But then I go reading up on what I've been missing and I see something like this and I become immediately glad -happy, in fact- that I have diverted my attention elsewhere.
Education topics are 'nuts!!!
Take this piece, for instance. The title of it premises that our current mayor is letting accountability go by the wayside. That darn mayor and his darn failed policies. It interviews, as part of some good diligent reporting, a lady named Lori Podvesker. Related to Ms. Podvesky, it says;
“There’s no information for you to make your own assessments outside of visiting the schools in person,” said Lori Podvesker, a policy manager at INCLUDEnyc, a support agency for young people with disabilities, and whose son attends a District 75 school in Manhattan. “That’s so fundamentally wrong.”
Fundamentally wrong.
Man, that makes me sad. If only a policy maker existed in NY who could set this fundamentally wrong policy right again.
If only.
In only. If only. If only.
And then I reazlize! Lori Podvesker is a member of the Panel of Education (the PEP)!!
That's right!!!
She is one of the thirteen New Yorkers who sit on the panel and make (I'm trying to keep a straight face here) **policy** for New York City Schools. Specifically;
The thirteen member body designated as the Board of Education in section 2590-b of the Education Law shall be known as the Panel for Educational Policy. The Panel for Educational Policy is a part of the governance structure responsible for the City School District of the City of New York
You can see a full list of PEP members here. Ms. Podvesky's Twitter profile is shown below.
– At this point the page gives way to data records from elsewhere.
Compound  Symmetry  Method  Result
Au2Cl3  Fdd2  r2SCAN+rVV10  density of states effective mass for electrons 5.5 m₀; conduction-band effective DOS at 300 K 3.2e+20 cm⁻³; gap to the next-higher conduction band in the same spin channel 0.05 eV; hole eff. mass 3.7 m₀; hole density-of-states effective mass 4.3 m₀; valence band effective density of states Nv at 300 K 2.2e+20 cm⁻³
BaSeCl  Immm  r2SCAN+rVV10  density of states effective mass for electrons 2.7 m₀; conduction-band effective DOS at 300 K 1.1e+20 cm⁻³; energy offset of the second conduction band from the first 1.24 eV; hole eff. mass 1.7 m₀; hole density-of-states effective mass 3.2 m₀; valence band effective density of states Nv at 300 K 1.5e+20 cm⁻³
Ac2NiCoO6  R-3  r2SCAN+U  density of states effective mass for electrons 1.1 m₀; conduction-band effective DOS at 300 K 3.1e+19 cm⁻³; gap to the next-higher conduction band in the same spin channel 1.98 eV; separation between Ec↑ and Ec↓ 1.45 eV; hole eff. mass 0.51 m₀; hole density-of-states effective mass 3.0 m₀
thallium tetrachloroaluminate  Pnma  r2SCAN+rVV10  density of states effective mass for electrons 2.6 m₀; conduction-band effective DOS at 300 K 1.1e+20 cm⁻³; energy offset of the second conduction band from the first 0.00 eV; hole eff. mass 2.5 m₀; hole density-of-states effective mass 4.4 m₀; valence band effective density of states Nv at 300 K 2.3e+20 cm⁻³
Li5S2Cl  P21/c  r²SCAN  density of states effective mass for electrons 0.58 m₀; conduction-band effective DOS at 300 K 1.1e+19 cm⁻³; energy offset of the second conduction band from the first 0.00 eV; hole eff. mass 2.4 m₀; hole density-of-states effective mass 2.5 m₀; valence band effective density of states Nv at 300 K 1e+20 cm⁻³
BaCuCmO2(BO3)  P4bm  r²SCAN  density of states effective mass for electrons 1.9 m₀; conduction-band effective DOS at 300 K 6.4e+19 cm⁻³; gap to the next-higher conduction band in the same spin channel 3.12 eV; hole eff. mass 0.65 m₀; hole density-of-states effective mass 2.4 m₀; valence band effective density of states Nv at 300 K 9.5e+19 cm⁻³
GaRuSbO6  P42nm  r²SCAN  density of states effective mass for electrons 9.2 m₀; conduction-band effective DOS at 300 K 7e+20 cm⁻³; gap to the next-higher conduction band in the same spin channel 0.00 eV; hole eff. mass 2.3 m₀; hole density-of-states effective mass 5.7 m₀; valence band effective density of states Nv at 300 K 3.4e+20 cm⁻³
ZnInGaTe4  I-4  r2SCAN+rVV10  density of states effective mass for electrons 0.45 m₀; conduction-band effective DOS at 300 K 7.6e+18 cm⁻³; energy offset of the second conduction band from the first 0.16 eV; hole eff. mass 0.55 m₀; hole density-of-states effective mass 1.2 m₀; valence band effective density of states Nv at 300 K 3.2e+19 cm⁻³
TlHg2MnCl8  P-1  r2SCAN+U+rVV10  density of states effective mass for electrons 8.2 m₀; conduction-band effective DOS at 300 K 5.9e+20 cm⁻³; gap to the next-higher conduction band in the same spin channel 1.49 eV; hole eff. mass 8.0 m₀; hole density-of-states effective mass 8.4 m₀; valence band effective density of states Nv at 300 K 6.1e+20 cm⁻³
TlBiOSe  P4/nmm  r2SCAN+rVV10  density of states effective mass for electrons 0.49 m₀; conduction-band effective DOS at 300 K 8.7e+18 cm⁻³; energy offset of the second conduction band from the first 0.00 eV; hole eff. mass 0.59 m₀; hole density-of-states effective mass 1.6 m₀; valence band effective density of states Nv at 300 K 4.9e+19 cm⁻³
CsTlTcF6  P42nm  r²SCAN  density of states effective mass for electrons 19 m₀; conduction-band effective DOS at 300 K 2.1e+21 cm⁻³; gap to the next-higher conduction band in the same spin channel 0.00 eV; separation between Ec↑ and Ec↓ 0.99 eV; hole eff. mass 33 m₀; hole density-of-states effective mass 17 m₀
K4ZnF6  R-3c  r²SCAN  density of states effective mass for electrons 0.55 m₀; conduction-band effective DOS at 300 K 1e+19 cm⁻³; energy offset of the second conduction band from the first 2.02 eV; hole eff. mass 19 m₀; hole density-of-states effective mass 21 m₀; valence band effective density of states Nv at 300 K 2.3e+21 cm⁻³
KCaAsO4  Cmcm  r²SCAN  density of states effective mass for electrons 0.48 m₀; conduction-band effective DOS at 300 K 8.4e+18 cm⁻³; energy offset of the second conduction band from the first 1.74 eV; hole eff. mass 5.6 m₀; hole density-of-states effective mass 12 m₀; valence band effective density of states Nv at 300 K 1e+21 cm⁻³
PtC4N2H16Cl6  Immm  r2SCAN+rVV10  density of states effective mass for electrons 4.8 m₀; conduction-band effective DOS at 300 K 2.7e+20 cm⁻³; energy offset of the second conduction band from the first 0.15 eV; hole eff. mass 5.9 m₀; hole density-of-states effective mass 11 m₀; valence band effective density of states Nv at 300 K 9.6e+20 cm⁻³
Ba2ScInTe5  Cmc21  r2SCAN+rVV10  density of states effective mass for electrons 0.66 m₀; conduction-band effective DOS at 300 K 1.4e+19 cm⁻³; energy offset of the second conduction band from the first 0.10 eV; hole eff. mass 1.0 m₀; hole density-of-states effective mass 1.2 m₀; valence band effective density of states Nv at 300 K 3.3e+19 cm⁻³
RbMoO2(AsO4)  Fddd  r²SCAN  density of states effective mass for electrons 1.7 m₀; conduction-band effective DOS at 300 K 5.5e+19 cm⁻³; energy offset of the second conduction band from the first 0.37 eV; hole eff. mass 11 m₀; hole density-of-states effective mass 6.5 m₀; valence band effective density of states Nv at 300 K 4.2e+20 cm⁻³
Ba2Ti6O11N2  C2/m  r²SCAN  density of states effective mass for electrons 12 m₀; conduction-band effective DOS at 300 K 1.1e+21 cm⁻³; energy offset of the second conduction band from the first 0.01 eV; hole eff. mass 1.8 m₀; hole density-of-states effective mass 1.9 m₀; valence band effective density of states Nv at 300 K 6.7e+19 cm⁻³
CuCm4O7  C2/m  r²SCAN  density of states effective mass for electrons 6.0 m₀; conduction-band effective DOS at 300 K 3.7e+20 cm⁻³; gap to the next-higher conduction band in the same spin channel 1.78 eV; hole eff. mass 3.8 m₀; hole density-of-states effective mass 7.6 m₀; valence band effective density of states Nv at 300 K 5.2e+20 cm⁻³
Cs4CaSn3Br12  Im-3m  r2SCAN+rVV10  density of states effective mass for electrons 1.3 m₀; conduction-band effective DOS at 300 K 3.6e+19 cm⁻³; energy offset of the second conduction band from the first 0.00 eV; hole eff. mass 0.21 m₀; hole density-of-states effective mass 0.19 m₀; valence band effective density of states Nv at 300 K 2.1e+18 cm⁻³
FePO4·H2O  C2/c  r2SCAN+U  density of states effective mass for electrons 19 m₀; conduction-band effective DOS at 300 K 2.1e+21 cm⁻³; gap to the next-higher conduction band in the same spin channel 0.00 eV; hole eff. mass 2.6 m₀; hole density-of-states effective mass 2.6 m₀; valence band effective density of states Nv at 300 K 1.1e+20 cm⁻³
(C6H6O2)(C10H2N4)  P-1  r2SCAN+rVV10  density of states effective mass for electrons 2.2 m₀; conduction-band effective DOS at 300 K 8.1e+19 cm⁻³; energy offset of the second conduction band from the first 0.86 eV; hole eff. mass 4.5 m₀; hole density-of-states effective mass 6.9 m₀; valence band effective density of states Nv at 300 K 4.6e+20 cm⁻³
SrCa2ZnSe4  Cmcm  r2SCAN+rVV10  density of states effective mass for electrons 0.50 m₀; conduction-band effective DOS at 300 K 8.9e+18 cm⁻³; energy offset of the second conduction band from the first 0.20 eV; hole eff. mass 0.70 m₀; hole density-of-states effective mass 0.83 m₀; valence band effective density of states Nv at 300 K 1.9e+19 cm⁻³
AlAsS3  C2/m  r2SCAN+rVV10  density of states effective mass for electrons 0.83 m₀; conduction-band effective DOS at 300 K 1.9e+19 cm⁻³; energy offset of the second conduction band from the first 0.38 eV; hole eff. mass 0.98 m₀; hole density-of-states effective mass 5.9 m₀; valence band effective density of states Nv at 300 K 3.6e+20 cm⁻³
AcIrF7  P21  r²SCAN  density of states effective mass for electrons 19 m₀; conduction-band effective DOS at 300 K 2.1e+21 cm⁻³; gap to the next-higher conduction band in the same spin channel 0.00 eV; separation between Ec↑ and Ec↓ 2.52 eV; hole eff. mass 22 m₀; hole density-of-states effective mass 16 m₀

Twitter bios are so straight forward |
She is (somewhat rightly) upset that there is little information viz accountability for D75 and D79 schools in the city. She is also a parent of a D75 child and that must be frustrating.
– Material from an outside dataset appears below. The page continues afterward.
Calculations on TiNiPd2 (P4/mmm) with LDA (remark: doubtful: it includes the strain energy of another functional's geometry) yield a mixing enthalpy with respect to Pm-3m TiNi3 and Pm-3m TiPd3 of 31.92 meV atom⁻¹.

May I suggest Ms. Podvesky use her power as a member of the governing board of the NYCDOE and change all that? Her colleague on the PEP, Norman Fruchture (who, like her, is an education stakeholder and activist) has recently done so with over issue of school segregation. Perhaps Ms. Podvesky could follow suite? Just a thought.
In the meantime, I'd like to offer a bit of reflection: We are in some type of strange, crazy times when the persons who make policy for New York City's schools are out in the press taking issue with policy. Sometimes I feel like we are all critics, grown from the Duncan and the Bloomberg era. We have become experts on objecting to almost everything objectionable. This is the truth with Common Core and High Stakes Tests and our approach to poverty and solutions to public education. Objecting -agitating- has become become part of our life and our life force. But when it begins to look as though our criticisms have become more powerful than our higher desire to actually make things better, I think a quick gut check is in order. The "nays' can't have this one. "No" may be part of the answer but "no" is most certainly not ~the~ answer. Just another thought.
Speaking of gut!! I'd also like to Ms. Podvesky a box of donuts as she is a recipient of one of my (somewhat coveted) DOTW awards. I hope she understand sit's all in good spirit (although she'll have to share it with Patrick Wall, the reporter of the piece His piece made no mention of her role as a PEP member. No worries Mr. Wall! Everyone slips and I'm still a big fan!)